**Directions:**
Retype, word for word, every line of the records below starting at the one that contains "Si -12.794 7.678 7.199" and ending at the one that contains "Si -3.856 0.312 13.624"; include both of those lines and nothing more.

**Extracted material:**
Relaxed crystal structures

BaSrPb2O6 (Fm-3m), relaxed in r2SCAN:
{"group": "Fm-3m", "cell": {"a": 8.522}, "sites": [["Ba", "4a", 0, 0, 0], ["Sr", "4b", 0.5, 0.5, 0.5], ["Pb", "8c", 0.25, 0.25, 0.25], ["O", "24d", 0, 0.25, 0.25]]}

NaPb2BiO6 (R3), relaxed in r2SCAN:
{"group": "R3", "cell": {"a": 5.858, "c": 14.621}, "sites": [["Na", "3a", 0, 0, 0], ["Pb", "3a", 0, 0, 0.2242], ["Pb", "3a", 0, 0, 0.7277], ["Bi", "3a", 0, 0, 0.5053], ["O", "9b", 0.0691, 0.7162, 0.7944], ["O", "9b", 0.0849, 0.3713, 0.2854]]}

Relaxed structures: Ge5Si3

A uniaxial stress strained Ge5Si3 along [0001]. Positive strain is tensile. The atoms and the rest of the lattice relaxed, so that the only stress is the imposed one.

Ge5Si3 (P3m1), relaxed in PBEsol (GPAW):
{"group": "P3m1", "cell": {"a": 3.943, "c": 12.936}, "sites": [["Ge", "1a", 0, 0, 0.4074], ["Ge", "1a", 0, 0, 0.9107], ["Ge", "1b", "1/3", "2/3", 0.3409], ["Ge", "1c", "2/3", "1/3", 0.6536], ["Ge", "1c", "2/3", "1/3", 0.8447], ["Si", "1a", 0, 0, 0.0965], ["Si", "1a", 0, 0, 0.5926], ["Si", "1b", "1/3", "2/3", 0.1535]]}

Ge5Si3 (P3m1), -1.2% uniaxial strain along [0001], relaxed in PBEsol (GPAW):
{"group": "P3m1", "cell": {"a": 3.951, "c": 12.781}, "sites": [["Ge", "1a", 0, 0, 0.4069], ["Ge", "1a", 0, 0, 0.9103], ["Ge", "1b", "1/3", "2/3", 0.3414], ["Ge", "1c", "2/3", "1/3", 0.6531], ["Ge", "1c", "2/3", "1/3", 0.8452], ["Si", "1a", 0, 0, 0.097], ["Si", "1a", 0, 0, 0.5931], ["Si", "1b", "1/3", "2/3", 0.1529]]}

Ge5Si3 (P3m1), -2.4% uniaxial strain along [0001], relaxed in PBEsol (GPAW):
{"group": "P3m1", "cell": {"a": 3.961, "c": 12.625}, "sites": [["Ge", "1a", 0, 0, 0.4063], ["Ge", "1a", 0, 0, 0.9097], ["Ge", "1b", "1/3", "2/3", 0.342], ["Ge", "1c", "2/3", "1/3", 0.6525], ["Ge", "1c", "2/3", "1/3", 0.8458], ["Si", "1a", 0, 0, 0.0977], ["Si", "1a", 0, 0, 0.5937], ["Si", "1b", "1/3", "2/3", 0.1522]]}

Ge5Si3 (P3m1), -3.6% uniaxial strain along [0001], relaxed in PBEsol (GPAW):
{"group": "P3m1", "cell": {"a": 3.971, "c": 12.47}, "sites": [["Ge", "1a", 0, 0, 0.4058], ["Ge", "1a", 0, 0, 0.9091], ["Ge", "1b", "1/3", "2/3", 0.3427], ["Ge", "1c", "2/3", "1/3", 0.6517], ["Ge", "1c", "2/3", "1/3", 0.8465], ["Si", "1a", 0, 0, 0.0983], ["Si", "1a", 0, 0, 0.5944], ["Si", "1b", "1/3", "2/3", 0.1515]]}

Ge5Si3 (P3m1), -3.6% uniaxial strain along [0001], other dimensions held, relaxed in PBEsol (GPAW):
{"group": "P3m1", "cell": {"a": 3.943, "c": 12.47}, "sites": [["Ge", "1a", 0, 0, 0.406], ["Ge", "1a", 0, 0, 0.9094], ["Ge", "1b", "1/3", "2/3", 0.3423], ["Ge", "1c", "2/3", "1/3", 0.652], ["Ge", "1c", "2/3", "1/3", 0.8462], ["Si", "1a", 0, 0, 0.0982], ["Si", "1a", 0, 0, 0.5942], ["Si", "1b", "1/3", "2/3", 0.1517]]}

Relaxed structures: Cmcm ZrSi2(021) on P6422 TaSi2(0001)

5 cells of ZrSi2(021) on 8 of TaSi2(0001), with [5-12] along [5-4-10]; the film is strained by +3.6% and −0.1% in the plane and −1.0% along its normal. The learned potential PET-MAD placed the film on the substrate, for up to three pairs of terminations. DFT then relaxed up to 6 Å on each side of the interface, with the rest of the substrate held and the rest of the film rigid, and the same atoms of each slab alone.

The strained slab of Cmcm ZrSi2(021) alone (80 Si and 40 Zr atoms), relaxed in r2SCAN+rVV10:
120
Lattice="-2.3836 12.3856 0 -11.918 -4.1285 0 0 0 25.6" pbc="T T F"
Si -11.803 0.5 6.771
Si -1.792 1.326 6.771
Si -9.896 3.803 6.771
Si -7.989 7.105 6.771
Si -6.082 10.408 6.771
Si -8.503 -1.405 7.199
Si -6.596 1.898 7.199
Si -4.689 5.201 7.199
Si -12.794 7.678 7.199
Si -2.783 8.503 7.199
Zr -4.271 0.555 7.836
Zr -12.376 3.032 7.836
Zr -2.364 3.858 7.836
Zr -10.469 6.335 7.836
Zr -8.562 9.638 7.836
Zr -11.262 -2.014 8.023
Zr -9.356 1.288 8.023
Zr -7.449 4.591 8.023
Zr -5.542 7.894 8.023
Zr -3.635 11.197 8.023
Si -6.944 -0.103 8.624
Si -5.037 3.199 8.624
Si -13.141 5.677 8.624
Si -3.13 6.502 8.624
Si -11.234 8.979 8.624
Si -11.983 0.604 9.075
Si -1.972 1.429 9.075
Si -10.077 3.907 9.075
Si -8.17 7.21 9.075
Si -6.263 10.512 9.075
Si -10.078 -0.496 9.981
Si -0.067 0.33 9.981
Si -8.172 2.807 9.981
Si -6.265 6.11 9.981
Si -4.358 9.412 9.981
Si -7.163 -2.179 10.389
Si -5.256 1.123 10.389
Si -13.361 3.601 10.389
Si -3.35 4.426 10.389
Si -11.454 6.903 10.389
Zr -2.885 -0.246 11.042
Zr -10.989 2.231 11.042
Zr -0.978 3.057 11.042
Zr -9.082 5.534 11.042
Zr -7.175 8.837 11.042
Zr -9.775 -2.873 11.323
Zr -7.868 0.43 11.323
Zr -5.962 3.733 11.323
Zr -4.055 7.036 11.323
Zr -2.148 10.338 11.323
Si -5.498 -0.938 11.984
Si -3.591 2.365 11.984
Si -11.695 4.842 11.984
Si -1.684 5.668 11.984
Si -9.789 8.145 11.984
Si -10.644 -0.17 12.337
Si -0.633 0.656 12.337
Si -8.738 3.133 12.337
Si -6.831 6.436 12.337
Si -4.924 9.739 12.337
Si -8.724 -1.277 13.274
Si -6.817 2.025 13.274
Si -4.91 5.328 13.274
Si -13.015 7.805 13.274
Si -3.003 8.631 13.274
Si -3.856 0.312 13.624
Si -11.96 2.789 13.624
Si -1.949 3.615 13.624
Si -10.054 6.092 13.624
Si -8.147 9.395 13.624
Zr -11.5 -1.88 14.277
Zr -9.593 1.423 14.277
Zr -7.686 4.725 14.277
Zr -5.779 8.028 14.277
Zr -3.873 11.331 14.277
Zr -6.469 -0.378 14.54
Zr -4.562 2.925 14.54
Zr -12.667 5.402 14.54
Zr -2.655 6.228 14.54
Zr -10.76 8.705 14.54
Si -12.216 0.739 15.192
Si -2.205 1.565 15.192
Si -10.31 4.042 15.192
Si -8.403 7.344 15.192
Si -6.496 10.647 15.192
Si -9.277 -0.96 15.628
Si -7.37 2.342 15.628
Si -5.463 5.645 15.628
Si -13.568 8.122 15.628
Si -3.557 8.948 15.628
Si -7.355 -2.069 16.525
Si -5.448 1.234 16.525
Si -3.541 4.537 16.525
Si -11.645 7.014 16.525
Si -1.634 7.839 16.525
Si -12.419 -1.352 16.935
Si -2.408 -0.526 16.935
Si -10.512 1.951 16.935
Si -8.605 5.254 16.935
Si -6.698 8.556 16.935
Zr -10.02 -2.736 17.602
Zr -8.113 0.567 17.602
Zr -6.206 3.87 17.602
Zr -4.3 7.173 17.602
Zr -2.393 10.476 17.602
Zr -5.057 -1.193 17.779
Zr -3.15 2.11 17.779
Zr -11.254 4.587 17.779
Zr -1.243 5.413 17.779
Zr -9.347 7.89 17.779
Si -10.851 -0.05 18.344
Si -0.839 0.776 18.344
Si -8.944 3.253 18.344
Si -7.037 6.556 18.344
Si -5.13 9.858 18.344
Si -7.522 -1.969 18.835
Si -5.615 1.333 18.835
Si -3.708 4.636 18.835
Si -11.812 7.113 18.835
Si -1.801 7.939 18.835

**Answer for the task:**
Si -12.794 7.678 7.199
Si -2.783 8.503 7.199
Zr -4.271 0.555 7.836
Zr -12.376 3.032 7.836
Zr -2.364 3.858 7.836
Zr -10.469 6.335 7.836
Zr -8.562 9.638 7.836
Zr -11.262 -2.014 8.023
Zr -9.356 1.288 8.023
Zr -7.449 4.591 8.023
Zr -5.542 7.894 8.023
Zr -3.635 11.197 8.023
Si -6.944 -0.103 8.624
Si -5.037 3.199 8.624
Si -13.141 5.677 8.624
Si -3.13 6.502 8.624
Si -11.234 8.979 8.624
Si -11.983 0.604 9.075
Si -1.972 1.429 9.075
Si -10.077 3.907 9.075
Si -8.17 7.21 9.075
Si -6.263 10.512 9.075
Si -10.078 -0.496 9.981
Si -0.067 0.33 9.981
Si -8.172 2.807 9.981
Si -6.265 6.11 9.981
Si -4.358 9.412 9.981
Si -7.163 -2.179 10.389
Si -5.256 1.123 10.389
Si -13.361 3.601 10.389
Si -3.35 4.426 10.389
Si -11.454 6.903 10.389
Zr -2.885 -0.246 11.042
Zr -10.989 2.231 11.042
Zr -0.978 3.057 11.042
Zr -9.082 5.534 11.042
Zr -7.175 8.837 11.042
Zr -9.775 -2.873 11.323
Zr -7.868 0.43 11.323
Zr -5.962 3.733 11.323
Zr -4.055 7.036 11.323
Zr -2.148 10.338 11.323
Si -5.498 -0.938 11.984
Si -3.591 2.365 11.984
Si -11.695 4.842 11.984
Si -1.684 5.668 11.984
Si -9.789 8.145 11.984
Si -10.644 -0.17 12.337
Si -0.633 0.656 12.337
Si -8.738 3.133 12.337
Si -6.831 6.436 12.337
Si -4.924 9.739 12.337
Si -8.724 -1.277 13.274
Si -6.817 2.025 13.274
Si -4.91 5.328 13.274
Si -13.015 7.805 13.274
Si -3.003 8.631 13.274
Si -3.856 0.312 13.624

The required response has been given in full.